__Task brief__. Look through the material below and copy exactly the lines from the line with "22.03 10⁻¹⁶ Ω m²" to the line with "18.70 10⁻¹⁶ Ω m²", those two lines included.

__Data for this exercise__.
Simulation summary

Hf2SiAs3 (P-4m2)
functional: r2SCAN
remark: doubtful
product of resistivity and electron mean free path along the c direction: 72.10 10⁻¹⁶ Ω m²

hexagonal TiAg5 (P-62m), in the ScAg5 lattice
functional: r2SCAN
product of resistivity and electron mean free path along the c direction: 11.56 10⁻¹⁶ Ω m²

rhombohedral Ca2Mg3Zn (R-3m)
functional: PBEsol
product of resistivity and electron mean free path along the c direction: 11.25 10⁻¹⁶ Ω m²

La2Rh3Pt (R-3m)
functional: r2SCAN
product of resistivity and electron mean free path along the c direction: 15.24 10⁻¹⁶ Ω m²

Au2AgSn2 (P3m1)
functional: r2SCAN
product of resistivity and electron mean free path along the c direction: 15.93 10⁻¹⁶ Ω m²

tetragonal In3Ge (I4/mmm), in the In3Sn lattice
functional: PBEsol
product of resistivity and electron mean free path along the c direction: 7.270 10⁻¹⁶ Ω m²

tetragonal ZrWGeSi3 (P4mm), in the TaWGeSi3 lattice
functional: r2SCAN
product of resistivity and electron mean free path along the c direction: 22.03 10⁻¹⁶ Ω m²

trigonal LaSn2Ge2 (P-3m1)
functional: PBEsol
product of resistivity and electron mean free path along the c direction: 18.70 10⁻¹⁶ Ω m²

Calculations on GeC (germanium carbide) (P-4m2) with PET-OMAD-S (machine-learned potential) (remark: doubtful: it relaxed to a cell whose proportions differ from the given one's by over 8%) yield a volume per atom of 12 A^3/atom.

Simulation summary

Crystal  Symmetry  Method  Formation energy per atom [eV per atom]
Ba3Mg3Cu2Au  P-6  r2SCAN  -0.19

DFT (PBE) predicts that a Pb substitutional on In in half-Heusler LiInSn (1 in 8) has a cell parameter a of 6.828 Å, a mean distance between the dopant and its 4 nearest neighbours of 3.041 Å and a ΔV/V (per-atom volumes) of 2.233 %.
DFT (PBEsol) gives PdSe in P-3m1 a cell parameter a of 3.826 Å and a c of 5.634 Å.
DFT (PBE) gives a P substitutional on O in InCu3O2 in R-3m, #166 (1 in 8) a cell parameter a of 5.987 Å, a c of 9.950 Å, a mean distance between the dopant and its 3 nearest neighbours of 2.173 Å and a ΔV/V (per-atom volumes) of 3.067 %.
r2SCAN meta-GGA predicts that a Cu substitutional on Ni in CoPt2NiSi4 in Pm, #6 (1 in 4) has a cell parameter a of 5.345 Å, a lattice constant b of 3.422 Å, a c of 5.858 Å, a mean distance between the dopant and its 10 nearest neighbours of 2.556 Å and a ΔV/V (per-atom volumes) of 0.651 %.
DFT (PBEsol) gives MnFe3Ni2 in P4/mmm (remark: doubtful) a cell parameter a of 2.452 Å and a c of 10.58 Å.
DFT-LDA predicts that ordered Sn0.25Ge0.375Si0.375 in P3m1, #156 has a cell parameter a of 4.064 Å and a c of 13.32 Å.
DFT (PBE) gives Si substituting for In in InGaAl2O6 in R3 (1 in 4) a cell parameter a of 5.038 Å, a c of 13.48 Å, a mean distance between the dopant and its 6 nearest neighbours of 1.875 Å and a ΔV/V (per-atom volumes) of -1.297 %.
DFT (PBEsol) predicts that Ga5P2As3 in Imm2 has a cell parameter a of 3.942 Å, a lattice constant b of 19.69 Å, a c of 5.566 Å, a density of 4.883 g/cm3, a ⟨dNN⟩ of 2.386 Å and a shortest nearest-neighbor distance of 2.356 Å.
Si–O bond cleavage in Si(OSiH3)(OH)2-OSiH3 (a cluster model of SiO2) by HF in aqueous solution, no further explicit waters, etchant at 1 mol/L, an alternative to the lowest path found, associative path
functional: DLPNO-CCSD(T)/CBS//B3LYP-D4 plus ωB97M-V/SMD solvation
remark: this method missed its lab check
free energy of activation ΔG_act (25 °C, max. rise from reactants or any prior minimum): 110.8 kJ mol⁻¹

clean W(110) surface, Si atom (in C5H16NSi2; bonded to N and 2 C, and to 2 W of the surface) of reacted SiMe3(NHSiMe3) (split into C5H16NSi2 (on W) and CH3 (on W)), surface coverage 0.88 nm⁻²
functional: RPBE ΔSCF on r²SCAN+rVV10 geometries
remark: not checked against measurements; other products may be lower
core-level Si 2p3/2 binding-energy shift (relative to Si bonded to N and 3 C in gaseous SiMe3(NHSiMe3), after adding the adsorbate-free surface's work function): -0.85 eV

Si(111), with one H on each top Si atom, then modified (added H: 6.9 per nm²), recoil ejection of SiH3 from the surface, 1.15 nm² cell, 0 K, initial velocity along the outward normal given to the whole SiH3 unit, which is anchored by 1 Si-Si bond and whose Si sits 0.68 Å below the top atom
functional: r2SCAN
remark: Bader's method divides the host's own bonds unreliably
QTAIM charge of the kicked Si atom prior to the kick: 1.91 e
pre-recoil average Bader net charge of the silicon atoms bonded to it: -0.01 e

MgO in Fm-3m, P on Mg's site, charge +1, no free-carrier scattering, 1e20 defects/cm³
functional: PBEsol (partly with r²SCAN force constants) + T-matrix and Boltzmann transport
remark: the same calculation in r2SCAN missed its lab check on dopants that give free carriers; the defect's scattering is probably a little low
phonon heat conductivity at a temperature of 200 K: 61.1 W/(m·K)
phonon heat conductivity at a temperature of 400 K: 31.3 W/(m·K)
phonon heat conductivity at a temperature of 600 K: 20.8 W/(m·K)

Crystal, Symmetry, Method, ρ_calc [g cm⁻³], E_hull (compound itself excluded from the hull) [meV atom⁻¹], Cohesive energy Ec [eV per atom]
Zn₂Sn₂SbP₃, C2, r²SCAN, 4.92, 34, 2.97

Simulation summary

| crystal | space group | method | calculated smallest direct gap [eV] |
|---|---|---|---|
| N4S5 | P2_1 | r2SCAN+D3(BJ)-ATM | 0.977 |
r2SCAN meta-GGA gives Y₃PdAl₃Ge₂ [P6̄2m, No. 189] a real part of the dielectric constant at a wavelength of 633 nm of 6.2 and an imaginary permittivity ε″ at 633 nm of 21.
r2SCAN meta-GGA predicts that K₂IrOs₃O₁₂ [C2, No. 5] has a net spin moment of 0.00 μ_B/atom.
1. tetragonal scheelite BiVO4: DFT-PBEsol mean atomic volume 13 Å³ per atom [measured: BiVO4 (Pbcn): volume = 13.44 Å³/atom (diffraction)]
2. TaMoRh8 in Cmmm: r2SCAN+rVV10 mean atomic volume 14 Å³ per atom
3. MnCu3Fe6Al6 in C2: MACE-MPA-0 (machine-learned potential) mean atomic volume 12 Å³ per atom
4. Ti8Pb3SiN4 in R-3m: HISS mean atomic volume 14 Å³ per atom
5. TiIr5 in Cmmm: r2SCAN+SOC mean atomic volume 14 Å³ per atom
6. BaSrTiS4 in I4mm: DFT-HSE06 mean atomic volume 24 Å³ per atom
7. K2MgH4 in I4/mmm: SevenNet-l3i5 (machine-learned potential) mean atomic volume 16 Å³ per atom [measured: volume = 15.82 Å³/atom (diffraction)]
8. TiVAl2 in I4/mmm: DFT-r2SCAN mean atomic volume 15 Å³ per atom
9. In5GeSeS3 in Cm: DFT-r2SCAN mean atomic volume 23 Å³ per atom
10. HfMnIrRh in F-43m: DFT-PBEsol mean atomic volume 15 Å³ per atom
11. Fe4Se3S3 in R32: SevenNet-0 (machine-learned potential) mean atomic volume 15 Å³ per atom
12. YLu5Al2N2 in I4/mmm: DFT-PBEsol mean atomic volume 20 Å³ per atom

{"compound": "PtNi2(10-11) slab", "space_group": "P-3m1, #164", "system": "d_slab = 6.4 Å", "method": "GGA-PBEsol", "surface energy [J/m2]": 2.40}
{"compound": "beta-tritin tetranitride(0001) slab", "system": "d_slab = 8.6 Å", "method": "BLYP", "remark": "doubtful: it includes the strain energy of another functional's geometry", "surface energy [J/m2]": 1.37}
{"compound": "Pd2GeSi(001) slab", "space_group": "P21, #4", "system": "d_slab = 10.7 Å", "method": "GGA-PBE", "remark": "doubtful: the cells may differ in a second way, such as a distortion that only some of them made, so their differences needn't come from the stated change", "surface energy [J/m2]": 0.58}
{"compound": "Zn2Al3(010) slab", "space_group": "Immm, #71", "system": "d_slab = 14.2 Å", "method": "PET-MAD-S 1.6 (machine-learned potential)", "surface energy [J/m2]": 1.07}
Crystal  Space group  Case  Functional  Result
ordered ZrS1.25Se0.75  Pm, no. 6  -  vdW-DF-C09  m_e* 0.65 m₀
C2CoSc  Amm2, no. 38  -  DFT (PBEsol)  density of electronic states g(E) within roughly 0.4 eV on either side of the Fermi level 0.432 states/eV per atom
Pt4ScSr2YZn2  C222, no. 21  -  DFT-LDA  density of electronic states g(E) within roughly 0.4 eV on either side of the Fermi level 0.517 states/eV per atom
half-Heusler ZrNiGe  F-43m  +3% biaxial strain in the (001) plane  HSE06 hybrid DFT  mean atomic volume 17.3 Å³ per atom
purple plague (AuAl2)  Fm-3m, no. 225  -  DFT (PBEsol)  density of electronic states g(E) within roughly 0.2 eV on either side of the Fermi level 0.303 states/eV per atom; Fermi-surface average of v_F 10.98 10⁵ m/s
Al5In2Sb7  R3m, no. 160  -  MGGAC  theoretical VBM–CBM gap 1.44 eV
CuLuO2  R-3m, no. 166  -  DD-RSH-CAM  theoretical VBM–CBM gap 4.68 eV
CdZn2Ga  P4/mmm  -  HSE06 hybrid DFT  softest optical mode frequency at q = 0 (negative if unstable) 44.80 cm^-1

__Result of the exercise__.
product of resistivity and electron mean free path along the c direction: 22.03 10⁻¹⁶ Ω m²

trigonal LaSn2Ge2 (P-3m1)
functional: PBEsol
product of resistivity and electron mean free path along the c direction: 18.70 10⁻¹⁶ Ω m²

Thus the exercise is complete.